The “City” the Japanese Brought and the Party Chiang Wei-shui Brought
Twenty-five years after the Qing court halted construction, Taichung received a formal “city”-level administrative system for the first time.
In 1896 (Meiji 29), the Taiwan Governor-General’s Office under Japanese rule established Taichung County, and the name “Taichung” formally appeared from that point onward2. In 1901 it was changed to Taichung Hall. On October 1, 1920, the Taiwan Governor-General’s Office implemented the “five prefectures and two halls” system, merging Taichung Hall and Nantou Hall into Taichung Prefecture while also establishing Taichung City: “Taichung Street and nine surrounding villages were merged to form Taichung City”2. From that day on, Taichung, together with Taipei, Tainan, Kaohsiung, and Hsinchu, became one of the five administrative centers on the island of Taiwan upgraded to “city” status.

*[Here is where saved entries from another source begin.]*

Relaxed point defects in Ti6O7 (P-1)

Each is one defect in a periodic cell, named by the atoms that it adds and removes. Nearby atoms may have rearranged, and its site needn't be the most stable one. Unless it was free, the lattice is the bulk crystal's, which may come from another functional.

One O vacancy (O41Ti36, net moment 1.6 μB), relaxed in r2SCAN:
77
Lattice="-5.2423 5.8936 -4.9531 -6.9903 4.0709 4.9581 3.4439 9.9382 0.1873" pbc="T T T"
Ti -4.32 8.617 -4.208
O -6.117 7.588 -3.804
O -1.723 12.516 -3.681
Ti -3.503 11.411 -3.595
O -4.279 5.144 -3.109
O -5.147 10.189 -3.114
Ti -1.883 9.012 -2.684
Ti -6.919 9.236 -2.71
Ti -2.643 14.103 -2.665
O -8.736 7.928 -2.463
O -4.42 12.884 -2.306
Ti -5.141 6.829 -2.143
Ti -6.224 11.585 -2.083
Ti -0.937 11.675 -1.974
O -1.877 5.651 -1.712
O -8.022 10.706 -1.72
O -2.745 10.696 -1.717
O -3.603 15.684 -1.665
Ti -9.649 9.43 -1.253
Ti -3.521 4.43 -1.232
Ti -4.395 9.465 -1.235
O -6.183 8.317 -1.067
Ti 0.82 9.411 -1.115
Ti -5.3 14.455 -1.097
O -0.907 8.252 -1.023
O -7.067 13.28 -1.029
O -1.857 13.263 -0.958
Ti -1.875 2.236 -0.579
Ti -7.916 7.166 -0.575
Ti -2.704 7.224 -0.619
Ti -8.842 12.229 -0.457
O -4.467 6.01 -0.415
O 0.705 6.023 -0.358
O -10.585 11.054 -0.404
Ti -3.594 12.15 -0.422
O -0.194 10.943 -0.269
O -5.401 11.062 -0.333
O -6.299 16.032 -0.273
O -2.487 3.924 0.485
O -8.613 8.85 0.465
O -3.429 8.858 0.536
O -9.547 13.901 0.547
Ti -5.172 7.682 0.589
O 1.856 8.942 0.583
O -4.271 13.818 0.592
Ti 0.093 7.711 0.705
Ti -6.099 12.746 0.707
Ti -0.802 12.668 0.727
Ti -6.976 17.699 0.741
O -6.947 6.632 1.16
O -1.753 6.685 1.233
O -7.831 11.595 1.199
Ti -3.487 5.491 1.324
O -2.598 11.612 1.272
Ti -9.619 10.447 1.367
Ti -4.365 10.481 1.384
Ti 0.842 10.474 1.429
Ti -5.27 15.395 1.416
O -5.096 4.232 1.8
O -5.993 9.206 1.851
O -0.763 9.213 1.946
O -6.967 14.165 1.984
Ti -7.791 8.326 2.215
Ti -2.575 8.332 2.298
O -9.594 7.027 2.438
Ti -3.449 13.274 2.357
O -4.386 7.009 2.542
O -5.278 11.983 2.595
Ti -6.197 5.686 2.787
Ti -7.095 10.676 2.842
Ti -1.879 10.682 2.915
O -3.675 9.786 3.285
O -4.565 14.743 3.326
Ti -5.285 8.527 3.761
O -7.019 7.333 3.852
O -2.73 12.344 4
Ti -4.526 11.288 4.545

Taichung’s urban planning under Japanese rule drew on Kyoto and Keihan-style layouts: a main axis in front of the railway station, chessboard-like street blocks, and the two artificial rivers, Lüchuan and Liuchuan, cutting through the city. In 1908, the full north-south trunk railway opened, and Taichung Station became central Taiwan’s transportation hub. In 1917, Taichung Park was completed; the double-pavilion lake-center pavilion still visible today was built that year.
But what truly gave Taichung of the 1920s a place in Taiwanese history was people.

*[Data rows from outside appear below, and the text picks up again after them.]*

Relaxed structures: MgCdTe2

The crystal structure of MgCdTe2 was changed from R3m to I-42d or P-4m2. The composition was held, and the atoms and the lattice relaxed within each structure's symmetry.

MgCdTe2 (R3m), relaxed in r2SCAN+D3(BJ) (GPAW):
{"group": "R3m", "cell": {"a": 4.575, "c": 22.335}, "sites": [["Cd", "3a", 0, 0, 0.0005], ["Mg", "3a", 0, 0, 0.4991], ["Te", "3a", 0, 0, 0.1266], ["Te", "3a", 0, 0, 0.6237]]}

MgCdTe2 (I-42d), relaxed in PBE (VASP):
{"group": "I-42d", "cell": {"a": 6.556, "c": 13.147}, "sites": [["Cd", "4b", 0, 0, 0.5], ["Mg", "4a", 0, 0, 0], ["Te", "8d", 0.2432, 0.75, 0.125]]}

MgCdTe2 (P-4m2), relaxed in PBE (VASP):
{"group": "P-4m2", "cell": {"a": 4.65, "c": 6.536}, "sites": [["Cd", "1a", 0, 0, 0], ["Mg", "1c", 0.5, 0.5, 0.5], ["Te", "2g", 0, 0.5, 0.2565]]}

“From the 1920s onward, Taichung Prefecture streets and Taichung City became a stronghold of the non-armed anti-Japanese movement; the Taiwanese People’s Party founded by Chiang Wei-shui and others was also established in Taichung City”2. Lin Hsien-tang led the Taiwan Cultural Association from Wufeng, Chiang Wei-shui founded the Taiwanese People’s Party, and Lien Wenqing led the left wing of the Taiwan Cultural Association. The center of Taiwan’s 1920s social movements was in central Taiwan. In 1926, Zhuang Chuisheng convened the founding meeting of Central Bookstore at Zuiyue Tower by Taichung’s Lüchuan; it officially opened on January 3, 1927. The shareholder list included “Lin Hsien-tang, Lin Youchun, Chen Xugu, Zhang Shenqie, Lai He, and others”12, almost a roster of the Taiwan Cultural Association’s core members.
Central Bookstore was originally planned as the “Central Club, a central Taiwan gathering place for the Taiwan Cultural Association.” After the Taiwan Cultural Association split into left and right wings in 1927, it operated in bookstore form. It was “central Taiwan’s first bookstore specializing in the import of Chinese- and Japanese-language books and magazines, and also the largest Chinese-language bookstore on the island”12. It closed in 1998 because of financial difficulties, and the building was sold. In 2016, the Sun Culture Foundation bought back ownership of the building. In January 2020, it officially reopened, exactly 93 years after its 1927 opening.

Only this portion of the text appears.